Second homes and investment properties may sound like the same thing, but they’re not. The subtle differences between these two types of homes can make a big difference, primarily because your lender will base your mortgage on which type of property you’re trying to buy.

If you’re a homeowner who is thinking about purchasing a second property, either for rent, for personal use, or both, it’s essential to understand the differences between these two types of homes. Knowing the difference can help you decide what kind of home to buy. 

What’s a Second Home?

Most of the time, a second home is a vacation property. It’s a place where you or your family can go to relax, enjoy yourself, spend time, or even live for brief periods. Sometimes, a second home is not vacation property at all, but a place where the homeowner travels to conduct business. Either way, the point of a second home is for the owner to spend time there. Second homes can be rented to other individuals for brief periods, but there may be strict restrictions that prevent second homeowners from leasing their second home for long periods. 

What’s an Investment Property?

An investment property is a home that someone owns to make money from rental income. The homeowners of an investment property often do not live in the house, or if they do, they do it very infrequently.

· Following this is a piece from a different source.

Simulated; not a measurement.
{"formula": "Nb2Se9", "space_group": "P-1", "property": "self-trapping of a carrier as a small polaron", "of": {"carrier": "electron"}, "method": {"name": "r²SCAN+rVV10 supercell at one k-point, searched from several distortions in PBEsol, with the carrier's self-interaction avoided by taking its energy from an orbital of the distorted, neutral cell and its forces from a run with a twentieth of it, and corrected for the cell's size", "program": "VASP 6.6.1, with our DFT code for the permittivities, and pydefect 0.10.1 for the correction", "known_error": "In 34 cases in oxides and halides, of which only three were free holes, it agreed with measurement on whether a carrier traps itself."}, "caution": "Some of these results are doubtful; see the notes after them.", "structure": {"cell": {"a": 8.213, "b": 8.351, "c": 8.464, "alpha": 98.83, "beta": 94.66, "gamma": 91.96}, "sites": [["Nb", "2i", 0.0838, 0.1375, 0.1023], ["Nb", "2i", 0.4109, 0.4022, 0.3626], ["Se", "2i", 0.0515, 0.5936, 0.7793], ["Se", "2i", 0.0759, 0.8405, 0.1747], ["Se", "2i", 0.1089, 0.2878, 0.4146], ["Se", "2i", 0.1666, 0.0258, 0.8104], ["Se", "2i", 0.2303, 0.4265, 0.0884], ["Se", "2i", 0.311, 0.6824, 0.5046], ["Se", "2i", 0.4046, 0.0954, 0.1913], ["Se", "2i", 0.4646, 0.3039, 0.6445], ["Se", "2i", 0.4734, 0.6889, 0.917]], "relaxed_in": "r²SCAN+rVV10", "starting_structure": "a calculated one from the Materials Project"}, "values": {"trapping_energy_eV": null}, "ground_state": {"method": "r²SCAN+rVV10", "program": "our DFT code", "energy_above_hull_meV_per_atom": 0, "magnetic_order": "none"}, "notes_on_the_results": {"notes": ["The supercell has 66 atoms, and its images lie 11.9 Å apart. In that cell, at one mean-value k-point, away from Γ, VASP relaxed three starting distortions with PBEsol, and then with r²SCAN+rVV10 the lowest that stayed localised. In r²SCAN+rVV10, at that k-point, the undistorted cell's lowest empty orbital is 81% on Se and 19% on Nb, counting only what lies within spheres about the atoms, which would miss much of it if it is s-like. The electron's level is the energy of the lowest empty orbital of the distorted, neutral cell.", "Self-trapping energy: not settled, since from one starting structure its level reached the other band edge, which a semilocal gap puts too near, and the method can't follow it there.", "In the lowest state whose relaxation finished in r²SCAN+rVV10, the electron gains 0.03 eV over a free one at the conduction-band bottom, and its level lies 0.59 eV below that edge. These numbers, and the structure below, are only for information and may be wrong.", "23% of its orbital is on one Se, with 38% in all on three more Se, up to 5.9 Å away. The first Se's bond to Se, of 2.37 Å, lengthens by 0.28 Å, and its 2 bonds to Nb, of 2.74 Å, shorten by 0.03 Å. Two other bonds of 2.66 Å, each between two Se, shorten by between 0.18 and 0.21 Å.", "These energies already include pydefect's correction for the cell's small size, mostly for the ions' polarisation beyond it. It lowers the electron's energy by 0.03 eV and deepens its level by 0.06 eV, but those parts depend on the supercell. The correction uses a high-frequency permittivity of 6.8 to 10.7 by axis, and a static permittivity of 7 to 22 by axis.", "The remaining notes are on the crystal's structure and ground state.", "At its size, the gap in r²SCAN+rVV10 is typically 20 to 40% too narrow, by our tests, and can be under half the real one."]}, "run_times": {"this_property": ["Our DFT code, r²SCAN single point, 2 runs (22 atoms): 9 s (3×3×3 k-mesh) and 18 s (80 k-points) on 16 vCPUs (AMD EPYC).", "Our DFT code, r²SCAN single point with band energies, 3 runs (22 atoms, 48 k-points): from 22 s (bands at 30 k-points) to 52 s (bands at 151 k-points) on 16 vCPUs (AMD EPYC), summing to 1.7 min.", "Our DFT code, r²SCAN DFPT Γ-point phonons, permittivity and Born charges with their ground state (22 atoms, 48 k-points, further k-points of its own for the field's response): 6.9 min on 16 vCPUs (AMD EPYC).", "pydefect, finite-size charge corrections, 2 runs: 3 to 5 s each on 4 vCPUs (AMD EPYC)."]}}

Investment properties are intended to be rented, and often homeowners, who must pay more for their mortgage on their investment property, don’t want to lose an opportunity to make money off their home. 

What Kind of Loan Do You Need?

Second-home loans and investment loans are different in a few significant ways. Second-home loans typically require a down payment of 10 to 20%. Because the home is a residence, it may qualify for a lower interest rate than an investment home. Investment loans require the homeowner to put forward a down payment of 25% and may have a higher interest rate. 

In the past, second home loan lenders prevented homeowners from renting their homes, even for brief periods. Not long ago, these rules changed, and now homeowners are allowed to rent their second home for short periods.

However, buyers who plan to purchase a second home and rent it occasionally must be upfront with their plans to the lender and must follow any rules outlined in the terms of the mortgage. Failure to disclose plans to rent a home for the sake of getting a better deal on a mortgage is called occupancy fraud. Fines for occupancy fraud are steep, and in some cases of occupancy fraud, the lender can take the home away from the homeowner.  

Which One is Right For You?

Vacation homes and investment properties are different in more ways than one. It’s not just the loan that changes, depending on what you buy. Vacation homes and investment properties also have tax implications. Buying the right home can help save you money every year at tax time. 

What kind of home is right for you will depend entirely on whether you plan to occupy or rent the house, and for how long. But if you’re on the fence and don’t know for sure how often you’ll be using the home and for what purposes, talk to an accountant and a lender to help you decide what makes sense financially. Working with a reputable lender and accountant, you can determine what type of property is right for you.